Page extract –
⟨
Machine learning operations (MLOps) v2

Table of Contents ( Press the ← key in browser search bar to return TOC)

This article describes three Azure architectures for machine learning operations. They all have end-to-end continuous integration (CI), continuous delivery (CD), and retraining pipelines. The architectures are for these AI applications:

Classical machine learning
Computer vision (CV)
Natural language processing (NLP)

The architectures are the product of the MLOps v2 project. They incorporate the best practices that the solution architects discovered in the process of creating multiple machine learning solutions. The result is deployable, repeatable, and maintainable patterns as described here.

All of the architectures use the Azure Machine Learning service.

For an implementation with sample deployment templates for MLOps v2, see Azure MLOps (v2) solution accelerator on GitHub.

Potential use cases

Classical machine learning: Time-Series forecasting, regression, and classification on tabular structured data are the most common use cases in this category. Examples are:
- Binary and multi-label classification
- Linear, polynomial, ridge, lasso, quantile, and Bayesian regression
- ARIMA, autoregressive (AR), SARIMA, VAR, SES, LSTM
CV: The MLOps framework presented here focuses mostly on the CV use cases of segmentation and image classification.
⟩
What to do –
According to the article on MLOps v2, which service do all of the architectures use?

Source information –
⟨
First-principles data

DFT-PBEsol run on PdNiSi2 [P4mm, no. 99], under 1.5 GPa finished: softest optical mode frequency at q = 0 (negative if unstable) = 155.6 cm^-1
DFT-PBE run on Si3GeSn2 [I-4m2, no. 119], under 1 GPa finished: softest optical mode frequency at q = 0 (negative if unstable) = 63.52 cm^-1
DFT-PBE run on TaAsBr, sheet finished: softest optical mode frequency at q = 0 (negative if unstable) = 100.4 cm^-1
DFT-r2SCAN run on CdCuO2 [P-4m2, no. 115] (remark: doubtful: it includes the strain energy of another functional's geometry) finished: ΔHf = -0.92 eV per atom
DFT-PBEsol run on Hf2ZrTiN4 [C2/m, no. 12], [001], [010] shear strain component = +3% finished: mean density of states in a window of roughly ±0.2 eV centred on EF = 0.356 states/eV per atom, energy difference ΔE with respect to the unstrained lattice = 5.361 meV/atom, shear stress component = 5.179 GPa
DFT-PBEsol run on YScIn2N4 [Cmmm, no. 65] (remark: doubtful: the gap is so narrow that the bands may be crossed or inverted) finished: theoretical band gap Eg = 0.09 eV
optB88-vdW run on Ge9Si2C5 [Pm], at 12 GPa finished: volume = 14.2 A^3/atom
DFT-r2SCAN run on Mn3Pt [P63/mmc, no. 194], uniaxial strain ∥ [1-100]: +3% (remark: doubtful: it includes the strain energy of another functional's geometry) finished: energy difference ΔE with respect to the unstrained lattice = 1.165 meV/atom
DFT-r2SCAN run on Na3ScF6 [Fm-3m, no. 225], in the Na3AlF6 lattice finished: theoretical smallest direct gap = 7.217 eV
EAM (force field) run on CuZr2 [I4/mmm, no. 139] (remark: doubtful: it relaxed to a cell whose proportions differ from the given one's by over 8%; without LO-TO splitting) finished: highest-frequency Γ mode without LO–TO splitting = 219 cm^-1
DFT-PBE run on Hf2RuNi [P4/mmm, no. 123], (001) biaxial strain, ε∥ = +2%, ε⊥ = 0 (remark: doubtful) finished: energy difference ΔE with respect to the unstrained lattice = 16.68 meV/atom
PBE+D3(BJ) run on In2AlGaSSe3 [P3m1, no. 156], uniaxial strain ∥ [1-100]: -1.6% finished: electron effective mass = 0.15 mₑ
MACE-MPA-0 (machine-learned potential) run on AlB2PAs2 [P3m1, no. 156] finished: C44 = 38.43 GPa, Poisson's ratio (Voigt–Reuss–Hill average) = 0.278, empirically estimated Vickers hardness = 6.855 GPa, longitudinal sound velocity vl (polycrystalline) = 6.094 km/s, shear sound speed (polycrystalline) = 3.377 km/s, Debye temperature ΘD from the average sound velocity = 444.9 K
DFT-r2SCAN run on Ge3HfSn2O9 [P4mm], on the lattice of Ge3HfTi2O9 finished: harmonic average of the effective mass of holes over crystal directions = 0.877 mₑ
HSE06@PBE run on GeSb2Se4, isolated sheet (remark: doubtful: the step to a band edge, which was taken from another method's bands, may not hold here) finished: ionisation energy = 5.78 eV
DFT-PBEsol run on HfZrO4 [Pmmn, no. 59], uniaxial strain ∥ [010]: +1% finished: volume = 11.0 A^3/atom
DFT-PBEsol run on W3MoSi8 [C2/m, no. 12], uniaxial strain ∥ [010]: +1.5% finished: lattice parameter along the a axis = 12.35 angstrom, b lattice parameter = 3.248 angstrom, unit-cell edge length c = 8.430 angstrom, theoretical density = 8.951 g/cm3, mean NN distance = 2.588 angstrom, smallest first-neighbour distance of silicon = 2.573 angstrom
GFN1-xTB (tight binding) run on Al2PAs [R3m], on the lattice of Ga2PAs (remark: without LO-TO splitting) finished: highest-frequency Γ mode without LO–TO splitting = 343 cm^-1
MACE-MPA-0 (machine-learned potential) run on HfTi5C2N2 [C2, no. 5] finished: bulk modulus B = 204 GPa
PET-OMat-S (machine-learned potential) run on Ta2WMoC4 [Amm2], -1.5% biaxial strain in the (010) plane finished: volume = 10.7 A^3/atom
PET-OMat-S (machine-learned potential) run on IrCo7 [Fmmm, no. 69] finished: ΔHf = 0.03 eV per atom
DFT (LDA) run on Zr6FeTe2 [P-62m, no. 189], [0001], [11-20] shear strain component = +2.25% finished: theoretical band gap Eg = 0.00 eV
PET-OMat-S (machine-learned potential) run on Pt2Al9 [P21/c] finished: bulk modulus B = 110 GPa
DFT (LDA) run on GeS [R3m, no. 160] finished: softest optical mode frequency at q = 0 (negative if unstable) = 105.5 cm^-1
DFT (LDA) run on Pb2ZrSnO6 [R3m, no. 160] finished: electron effective mass = 0.34 mₑ
PET-OMAD-S+D3(BJ) (machine-learned potential) run on Cd5Se2Te3 [I-4m2] finished: softest optical mode frequency at q = 0 (negative if unstable) = 26.26 cm^-1
MACE-MPA-0 (machine-learned potential) run on hexagonal MnNiGe, uniaxial strain ∥ [1-100]: +3% finished: volume = 13.1 A^3/atom
DFT-PBE run on MnBr2, isolated sheet (remark: not the ground state) finished: ionisation energy = 5.83 eV
SevenNet-l3i5 (machine-learned potential) run on CsO [Immm, no. 71], in the RbO lattice finished: softest optical mode frequency at q = 0 (negative if unstable) = 79.83 cm^-1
⟩
The answer –
The Azure Machine Learning service.